To achieve this, each pixel’s neighborhood is approximated by a polynomial \(f(x) = x^T Ax + b^T x + c\), where \(A\) is a symmetric matrix, \(b\) a vector, \(c\) a scalar and \(x\) is coordinate.

These coefficients are estimated by a least squares fit. (*Note*: done by a separable convolution in practice.)

From the first and second images, they create \(A_1\) and \(A_2\) and calculate the mean to get a new matrix \(A\).

They also introduce \(\delta b = - \frac{1}{2}(b_2 (x) - b_1 (x))\). The problem is then to solve \(A(x)d(x) = \delta b(x)\) where \(d(x)\) is the displacement field.

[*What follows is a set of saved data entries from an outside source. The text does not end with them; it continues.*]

{"formula": "Ti substituting for Ru at the Σ3 (112)[1-10] symmetric tilt grain boundary in CsCl-type RuAl", "case": "substituting on the most compressed Ru site, one solute atom per 0.87 nm²", "xc": "DFT-r2SCAN", "remark": "not checked against measurements; the host has moments that may be an artifact", "segregation energy from substitutional solution in the RuAl bulk (negative when the solute is bound) [eV]": 0.05}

Calculated properties

a Ga dangling bond (backed by three N) near the interface of SiO2 on the polar faces of GaN, 0.7 Å into the GaN from interface 1, the Ga face, (0001), of GaN against SiO2, total charge 0, reaction: Ga• + NH3 → Ga-NH2 + H; HISS (remark: one path at one site in one model; the dangling bond's spin starts on another atom; the released atom ends up bonded, not free; not checked against measurements); E_IS relative to neutral DB + NH3(g) -0.92 eV; transition-state energy, E_TS, with the bare neutral dangling bond and NH3 in the gas phase as the energy zero 0.46 eV; energy of the final state with respect to the neutral dangling bond plus free NH3 0.39 eV
a Si dangling bond (backed by two C and one N) near the interface of nitrided SiO2 on 4H-SiC(11-20), 0.6 Å into the 4H-SiC from interface 1, total charge 0, reaction: Si• + NH3 → Si-NH2 + H; r2SCAN+rVV10 (remark: one path at one site in one model; the bonds that change differ from those named; not checked against measurements); E_IS relative to neutral DB + NH3(g) -0.90 eV; transition-state energy, E_TS, with the bare neutral dangling bond and NH3 in the gas phase as the energy zero 0.31 eV; energy of the final state with respect to the neutral dangling bond plus free NH3 0.08 eV
SiO2 on Si(110), Si dangling bond (backed by three Si, a centre of the Pb family) near the interface, 0.9 Å into the Si from interface 1, total charge 0, reaction: Si• + NH3 → Si-NH2 + H; RPBE (remark: one path at one site in one model; the released atom ends up bonded, not free; an end point may not be fully relaxed; the path dips below its start; not checked against measurements); E_IS relative to neutral DB + NH3(g) 0.96 eV
As DB (AsGaIn back-bonded) near Al2O3/In0.5Ga0.5As(001) with As termination, 1.4 Å into the In0.5Ga0.5As from interface 2, the lower As-terminated (001) face of In0.5Ga0.5As against Al2O3, total charge 0, reaction: As• + NH3 → As-NH2 + H; r2SCAN (remark: one path at one site in one model; the bonds that change differ from those named; the released atom ends up bonded, not free; not checked against measurements); E_IS relative to neutral DB + NH3(g) -0.96 eV; transition-state energy, E_TS, with the bare neutral dangling bond and NH3 in the gas phase as the energy zero -0.05 eV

The result from this equation is too noisy. In consequence, the actual \(d(x)\) is calculated from a weighted average of all displacement fields from the neighborhood.

### Adding an a priori

They add an a priori \(\bar d (x)\), we only need to add it to the \(\delta b(x)\) estimation.

\(\delta b = - \frac{1}{2}(b_2 (\bar x) - b_1 (x)) + A(x)\bar d (x)\) where \(\bar x = x + \bar d (x)\).

As we can see, the method can be iterative and process multiple frames in a sequence.

### Results

Using a \(39x39, N(0,6)\) gaussian weighting function and a \(11 \times 11, N(0,1.5)\) gaussian for the polynomial expansion, the author shows great results on the Yosemite dataset.

- 1.58 average error from Mémin & Perez
- 1.40 average error for Farneback

The method doesn’t work well for huge displacements (as we can see in low frame-rate cameras).